You are welcome. You wrote regarding your family looking at you as if you were “a monster with cold blood” when you didn’t shed tears about your father’s death: “I could really blame them for the cold stare since I never told my mom and siblings regarding the molestation“- but they knew about the beating that your father inflicted on you.. and him beating you was a a big enough reason to explain why you weren’t sad when he died, and why you were angry at him.

When you told your mother about your father having sexually molested you, she reacted this way: “my mom tried to defend my dad by saying he was a good man, that he was a victim of abuse himself which turned him into a different person at times. Then she questioned whether I imagined the whole thing, if it did happen I should just forget about it and move on since his not around anymore (why blame a deceased person)“- you have a bigger problem than an aggressive sister: your mother. She defends abusers (your physically and sexually abusive father, and your aggressive sister), she is on their side. This is very, very sad.

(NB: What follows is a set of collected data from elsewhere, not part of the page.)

Relaxed structures: Cs2NaBiCl6

One point defect at a time was put into Cs2NaBiCl6: Cl vacancy; Cs vacancy; Bi interstitial. The perfect cell has 30 atoms. Its lattice was held, and the atoms relaxed.

Cs2NaBiCl6 (Fm-3m), relaxed in r2SCAN:
{"group": "Fm-3m", "cell": {"a": 10.879}, "sites": [["Bi", "4b", 0, 0, 0.5], ["Cl", "24e", 0, 0, 0.2516], ["Cs", "8c", 0.25, 0.25, 0.25], ["Na", "4a", 0, 0, 0]]}

Cs2NaBiCl6 (Fm-3m), relaxed in PBEsol:
{"group": "Fm-3m", "cell": {"a": 10.808}, "sites": [["Bi", "4b", 0, 0, 0.5], ["Cl", "24e", 0, 0, 0.2515], ["Cs", "8c", 0.25, 0.25, 0.25], ["Na", "4a", 0, 0, 0]]}

Cs2NaBiCl6 (Fm-3m), relaxed in r2SCAN+D4:
{"group": "Fm-3m", "cell": {"a": 10.829}, "sites": [["Bi", "4b", 0, 0, 0.5], ["Cl", "24e", 0, 0, 0.2509], ["Cs", "8c", 0.25, 0.25, 0.25], ["Na", "4a", 0, 0, 0]]}

A neutral Cl vacancy in Cs2NaBiCl6 (Fm-3m), 30-atom cell, spin-polarized, relaxed in r2SCAN:
{"group": "Fmm2", "cell": {"a": 10.879, "b": 32.638, "c": 10.879}, "sites": [["Bi", "4a", 0, 0, 0.1317], ["Bi", "8c", 0, 0.1661, 0.675], ["Cl", "4a", 0, 0, 0.4159], ["Cl", "8c", 0, 0.0824, 0.7009], ["Cl", "8c", 0, 0.0832, 0.1397], ["Cl", "8c", 0, 0.1624, 0.4223], ["Cl", "8c", 0, 0.1729, 0.9184], ["Cl", "8c", 0, 0.2485, 0.6655], ["Cl", "8d", 0.2492, 0, 0.1588], ["Cl", "16e", 0.2482, 0.1664, 0.6718], ["Cs", "8b", 0.25, 0.25, 0.4205], ["Cs", "16e", 0.2311, 0.0822, 0.413], ["Na", "4a", 0, 0, 0.6543], ["Na", "8c", 0, 0.1663, 0.1694]]}

A neutral Cl vacancy in Cs2NaBiCl6 (Fm-3m), 30-atom cell, spin-polarized, relaxed in PBEsol:
{"group": "Fmm2", "cell": {"a": 10.808, "b": 32.424, "c": 10.808}, "sites": [["Bi", "4a", 0, 0, 0.1305], ["Bi", "8c", 0, 0.1656, 0.6765], ["Cl", "4a", 0, 0, 0.4125], ["Cl", "8c", 0, 0.082, 0.7116], ["Cl", "8c", 0, 0.0831, 0.1336], ["Cl", "8c", 0, 0.1591, 0.424], ["Cl", "8c", 0, 0.1758, 0.9193], ["Cl", "8c", 0, 0.2479, 0.66], ["Cl", "8d", 0.2491, 0, 0.1547], ["Cl", "16e", 0.2483, 0.1662, 0.6745], ["Cs", "8b", 0.25, 0.25, 0.4212], ["Cs", "16e", 0.2317, 0.0813, 0.4111], ["Na", "4a", 0, 0, 0.6538], ["Na", "8c", 0, 0.1663, 0.1705]]}

A neutral Cl vacancy in Cs2NaBiCl6 (Fm-3m), 30-atom cell, spin-polarized, relaxed in r2SCAN+D4:
{"group": "Fmm2", "cell": {"a": 10.829, "b": 32.487, "c": 10.829}, "sites": [["Bi", "4a", 0, 0, 0.1303], ["Bi", "8c", 0, 0.1661, 0.675], ["Cl", "4a", 0, 0, 0.4154], ["Cl", "8c", 0, 0.0822, 0.702], ["Cl", "8c", 0, 0.0834, 0.139], ["Cl", "8c", 0, 0.1625, 0.4216], ["Cl", "8c", 0, 0.173, 0.9191], ["Cl", "8c", 0, 0.2487, 0.6658], ["Cl", "8d", 0.2497, 0, 0.1593], ["Cl", "16e", 0.2489, 0.1664, 0.6715], ["Cs", "8b", 0.25, 0.25, 0.4203], ["Cs", "16e", 0.2314, 0.0822, 0.4131], ["Na", "4a", 0, 0, 0.6546], ["Na", "8c", 0, 0.1664, 0.1695]]}

A neutral Cs vacancy in Cs2NaBiCl6 (Fm-3m), 30-atom cell, spin-polarized, relaxed in r2SCAN:
{"group": "I-4m2", "cell": {"a": 7.693, "c": 32.638}, "sites": [["Bi", "2a", 0, 0, 0], ["Bi", "4e", 0, 0, 0.3333], ["Cl", "4e", 0, 0, 0.0827], ["Cl", "4e", 0, 0, 0.2529], ["Cl", "4e", 0, 0, 0.4161], ["Cl", "8g", 0.2478, 0.2478, 0], ["Cl", "16j", 0.2382, 0.2518, 0.3376], ["Cs", "2c", 0, 0.5, 0.25], ["Cs", "4f", 0, 0.5, 0.0823], ["Cs", "4f", 0, 0.5, 0.5849], ["Na", "2b", 0, 0, 0.5], ["Na", "4e", 0, 0, 0.169]]}

A neutral Cs vacancy in Cs2NaBiCl6 (Fm-3m), 30-atom cell, spin-polarized, relaxed in PBEsol:
{"group": "I-4m2", "cell": {"a": 7.642, "c": 32.424}, "sites": [["Bi", "2a", 0, 0, 0], ["Bi", "4e", 0, 0, 0.3341], ["Cl", "4e", 0, 0, 0.0825], ["Cl", "4e", 0, 0, 0.2532], ["Cl", "4e", 0, 0, 0.4167], ["Cl", "8g", 0.2474, 0.2474, 0], ["Cl", "16j", 0.2375, 0.2535, 0.339], ["Cs", "2c", 0, 0.5, 0.25], ["Cs", "4f", 0, 0.5, 0.0824], ["Cs", "4f", 0, 0.5, 0.5856], ["Na", "2b", 0, 0, 0.5], ["Na", "4e", 0, 0, 0.1695]]}

A neutral Cs vacancy in Cs2NaBiCl6 (Fm-3m), 30-atom cell, spin-polarized, relaxed in r2SCAN+D4:
{"group": "I-4m2", "cell": {"a": 7.657, "c": 32.487}, "sites": [["Bi", "2a", 0, 0, 0], ["Bi", "4e", 0, 0, 0.3332], ["Cl", "4e", 0, 0, 0.0829], ["Cl", "4e", 0, 0, 0.2525], ["Cl", "4e", 0, 0, 0.4162], ["Cl", "8g", 0.2486, 0.2486, 0], ["Cl", "16j", 0.239, 0.2524, 0.3375], ["Cs", "2c", 0, 0.5, 0.25], ["Cs", "4f", 0, 0.5, 0.0822], ["Cs", "4f", 0, 0.5, 0.5848], ["Na", "2b", 0, 0, 0.5], ["Na", "4e", 0, 0, 0.1689]]}

A neutral Bi interstitial in Cs2NaBiCl6 (Fm-3m), 30-atom cell, spin-polarized, relaxed in r2SCAN:
{"group": "Immm", "cell": {"a": 7.693, "b": 7.693, "c": 32.638}, "sites": [["Bi", "2c", 0, 0, 0.5], ["Bi", "2d", 0, 0.5, 0], ["Bi", "4j", 0, 0.5, 0.3306], ["Cl", "4j", 0, 0.5, 0.0835], ["Cl", "4j", 0, 0.5, 0.2488], ["Cl", "4j", 0, 0.5, 0.413], ["Cl", "8n", 0.2323, 0.214, 0], ["Cl", "16o", 0.2448, 0.2422, 0.1723], ["Cs", "4i", 0, 0, 0.0843], ["Cs", "4i", 0, 0, 0.2491], ["Cs", "4i", 0, 0, 0.3888], ["Na", "2b", 0, 0.5, 0.5], ["Na", "4j", 0, 0.5, 0.1661]]}

A neutral Bi interstitial in Cs2NaBiCl6 (Fm-3m), 30-atom cell, spin-polarized, relaxed in PBEsol:
{"group": "Immm", "cell": {"a": 7.642, "b": 7.642, "c": 32.424}, "sites": [["Bi", "2c", 0, 0, 0.5], ["Bi", "2d", 0, 0.5, 0], ["Bi", "4i", 0, 0, 0.1694], ["Cl", "4i", 0, 0, 0.0869], ["Cl", "4i", 0, 0, 0.2513], ["Cl", "4i", 0, 0, 0.4167], ["Cl", "8n", 0.2313, 0.2835, 0.5], ["Cl", "16o", 0.2451, 0.2572, 0.3276], ["Cs", "4j", 0, 0.5, 0.1114], ["Cs", "4j", 0, 0.5, 0.2515], ["Cs", "4j", 0, 0.5, 0.416], ["Na", "2a", 0, 0, 0], ["Na", "4i", 0, 0, 0.3341]]}

A neutral Bi interstitial in Cs2NaBiCl6 (Fm-3m), 30-atom cell, spin-polarized, relaxed in r2SCAN+D4:
{"group": "Immm", "cell": {"a": 7.657, "b": 7.657, "c": 32.487}, "sites": [["Bi", "2c", 0, 0, 0.5], ["Bi", "2d", 0, 0.5, 0], ["Bi", "4i", 0, 0, 0.1693], ["Cl", "4i", 0, 0, 0.0866], ["Cl", "4i", 0, 0, 0.2513], ["Cl", "4i", 0, 0, 0.4163], ["Cl", "8n", 0.2317, 0.2869, 0.5], ["Cl", "16o", 0.2437, 0.2576, 0.3276], ["Cs", "4j", 0, 0.5, 0.1112], ["Cs", "4j", 0, 0.5, 0.2506], ["Cs", "4j", 0, 0.5, 0.4154], ["Na", "2a", 0, 0, 0], ["Na", "4i", 0, 0, 0.3339]]}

You wrote regarding your mother: “I do blame her for siding with my sister more“- I blame her too: she should never side with an abuser/ aggressor!

Today my sister just said ‘sorry’ then walked away (what she always does), I pointed out to her that it was not a proper apology without changed behavior“- you are correct. It is very easy to say “sorry”. It takes a second and no effort. She says the word for a dishonestly manipulative purpose: to make it (falsely) appear that she is the good/ humble/ kind one and you are the bad/unforgiving/unkind one.

I wonder why people who hurt another never seem to retain any memories of the incident“- they say they don’t remember.. it doesn’t mean that they don’t remember.

Do you think it would help her understand about how I feel by telling her about what she did in the past till now? (I know this is fruitless, but I feel like telling her so that I could let go of the idea of changing/understanding her)“- I don’t think that she is interested in you helping her to understand you, I don’t think she cares to understand you. But you can try and find out. If you do, let me know what you told her and how she reacted, will you?